The sea is often used to symbolize Rodrigues’s perception of God, particularly in its silence, its “unchanging expressions” and the destruction it can wreak. When God fails to speak to Rodrigues in midst of his suffering or intervene to protect the tormented Christian martyrs in Tomogi, Rodrigues remarks, “like the sea, God was silent.” Although Rodrigues believes that God brought he and Garrpe to Japan (bearing them across the sea), he is confused and disturbed by God’s apparent apathy towards their struggle, just as the sea itself seems unmoved and disinterested. When Mokichi and Ichizo are tortured and their remains swallowed up by the sea, the implication is that God, in his refusal to intervene or put an end to their suffering, bears some level of responsibility for it. In the same way, when Garrpe himself drowns while trying to reach the drowning Christians who were executed for his sake, Garrpe is killed by his devotion to a God who seemingly would not reach out to help him or save his people. In this sense, the sea represents Rodrigues’s perception of God as all-powerful, senselessly destructive, and ultimately apathetic toward human beings.
The Sea Quotes in Silence
This was the splendid martyrdom I had often seen in my dreams.
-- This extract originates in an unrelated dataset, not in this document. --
AlGa2ScO6 (No. 8) was studied in SevenNet-l3i5 (machine-learned potential), where its Voigt–Reuss–Hill shear modulus equals 69.87 GPa, its isotropic Young's modulus in the Voigt–Reuss–Hill (VRH) scheme equals 181.4 GPa, its ν_VRH equals 0.298, its polycrystalline longitudinal sound velocity equals 7.326 km/s, its v_t (polycrystal) equals 3.930 km/s and its Debye temperature from elastic constants equals 582.6 K. FeB-type ZrSi was studied in r2SCAN meta-GGA, where its mean density of states in a window of roughly ±0.2 eV centred on E_F equals 0.249 states/eV per atom. Within DFT (PBE), InCuSe2 (No. 160) (biaxial ε_∥ = -0.75%, (10-10) plane) is found to have a cell length c of 20.25 Å, a ρ_calc of 5.535 g/cm^3, an average nearest-neighbor distance of 2.494 Å, a min. Cu–1NN distance of 2.431 Å, a longest Cu–neighbour distance in the first coordination sphere of 2.551 Å and a strain along the (10-10) plane normal of 0.673 %. As measured, unstrained InCuSe2 (chalcopyrite, I-42d) has a density of 5.77 g/cm³. Within optB88-vdW, Al5CuSe8 (No. 216) is found to have a formation enthalpy of -0.9 eV per atom. Within DFT (PBE), CuBa2Te3 (No. 174) is found to have a formation enthalpy of -0.8 eV per atom. A sheet of Ge2SSe (-1% biaxial strain in its plane) was studied in PBE+SOC, where its calculated E_g^dir equals 1.423 eV. AlCd3 (No. 123) was studied in DFT (PBE), where its ρ_calc equals 7.040 g/cm^3, its average nearest-neighbor distance equals 3.071 Å, its lattice parameter along the a axis equals 3.131 Å, its cell length c equals 8.763 Å and its average distance from the Cd site to its 12 nearest neighbors equals 3.135 Å. InAlO3 (No. 161) was studied in DFT (PBEsol), where its average electron effective mass equals 0.28 m_e. hexagonal WC (No. 187) (biaxial ε_∥ = -1.5%, (0001) plane) was studied in DFT (PBEsol), where its calculated bandgap equals 0.0 eV. As measured, unstrained WC (P-6m2) has a band gap of 0 eV (a metal, no gap). Ba3SrNb2O9 (P-3m1) (+2% uniaxial strain along [0001]) was studied in PET-MAD-S 1.6 (machine-learned potential), where its elastic strain energy equals 1.244 meV/atom and its tension-positive uniaxial stress equals 1.305 GPa. CuBaF4 (No. 36) (-2% axial strain in the [001] direction) was studied in DFT (PBEsol), where its lattice parameter along the a axis equals 4.361 Å, its b lattice parameter equals 14.01 Å, its cell length c equals 5.480 Å, its ρ_calc equals 5.494 g/cm^3, its average nearest-neighbor distance equals 2.084 Å and its min. Cu–1NN distance equals 1.918 Å. Measurements on CuBaF4 (Cmc21) find a = 4.476, b = 13.972, c = 5.551 Å (on the paper's own axes). NiCoFe2 (No. 123) (biaxial ε_∥ = -1%, (001) plane) was studied in EAM (force field), where its elastic strain energy equals 0.584 meV/atom and its mean in-plane stress σ_∥ (positive = tensile) equals -0.811 GPa. Within DFT (PBEsol), Sc2Lu2Si3 (No. 187) is found to have a lattice parameter along the a axis of 4.474 Å, a cell length c of 9.876 Å, a ρ_calc of 5.085 g/cm^3, an average nearest-neighbor distance of 2.615 Å, a min. Si–1NN distance of 2.440 Å and a longest Si–neighbour distance in the first coordination sphere of 2.701 Å. Within PBE+D3, tetragonal AgI (No. 129) (biaxial ε_∥ = -1.5%, (001) plane) is found to have an elastic strain energy of 0.672 meV/atom and a mean in-plane stress σ_∥ (positive = tensile) of -0.236 GPa. ScLaSi2O7 (No. 5) (biaxial ε_∥ = -3%, (001) plane) was studied in DFT (PBE), where its elastic strain energy equals 15.44 meV/atom and its mean in-plane stress σ_∥ (positive = tensile) equals -6.176 GPa. Fe2Hf (No. 227) was studied in DFT (PBEsol), where its mean density of states in a window of roughly ±0.2 eV centred on E_F equals 0.794 states/eV per atom, its spin polarization near E_F equals -3.01 %, its Voigt–Reuss–Hill shear modulus equals 87.86 GPa, its isotropic Young's modulus in the Voigt–Reuss–Hill (VRH) scheme equals 227.3 GPa, its elastic stiffness c44 equals 102.8 GPa and its largest atomic spin magnetic moment equals 1.754 μB. Within PW91, cubic perovskite CaMoO3 (Pm-3m) (at 6 GPa) is found to have a mean density of states in a window of roughly ±0.2 eV centred on E_F of 0.353 states/eV per atom. TiZr4HfN6 (No. 8) (biaxial ε_∥ = -1.2%, (100) plane) was studied in DFT (PBE), where its atomic volume equals 12 Å³/atom. Within DFT (PBE), SrHfO3 (Amm2) (remark: doubtful: it includes the strain energy of another functional's geometry) is found to have a relative energy E_rel (reference: P4mm structure) of 0.03 meV/atom. Ge3Si5 (No. 156) was studied in DFT-LDA (remark: doubtful: it includes the strain energy of another functional's geometry), where its formation enthalpy equals 0.0 eV per atom. Al3Co (No. 221) (+1.5% axial strain in the [111] direction) was studied in DFT (PBEsol), where its atomic volume equals 13 Å³/atom. cubic TaBiBa2O6 (-1.5% axial strain in the [001] direction) was studied in HSE06@PBE, where its calculated E_g^dir equals 3.796 eV. In experiments on TaBiBa2O6 (R-3), the band gap is 3.2 eV (film, 40 nm, optical absorption). MoTiN2 (No. 25) was studied in SevenNet-0 (machine-learned potential), where its bulk elastic modulus equals 377 GPa. IrIn3 (P42/mnm) was studied in DFT (PBEsol), where its mean density of states in a window of roughly ±0.4 eV centred on E_F equals 0.318 states/eV per atom.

But the martyrdom of the Japanese Christians I now describe to you was no such glorious thing. What a miserable painful business it was! The rain falls unceasingly on the sea. And the sea which willed them surges on uncannily—in silence.
No! No! I shook my head. If God does not exist, how can man endure the monotony of the sea and its cruel lack of emotion? […] From the deepest core of my being yet another voice made itself heard in a whisper. Supposing God does not exist…
This was a frightening fancy. If he does not exist, how absurd the whole thing becomes.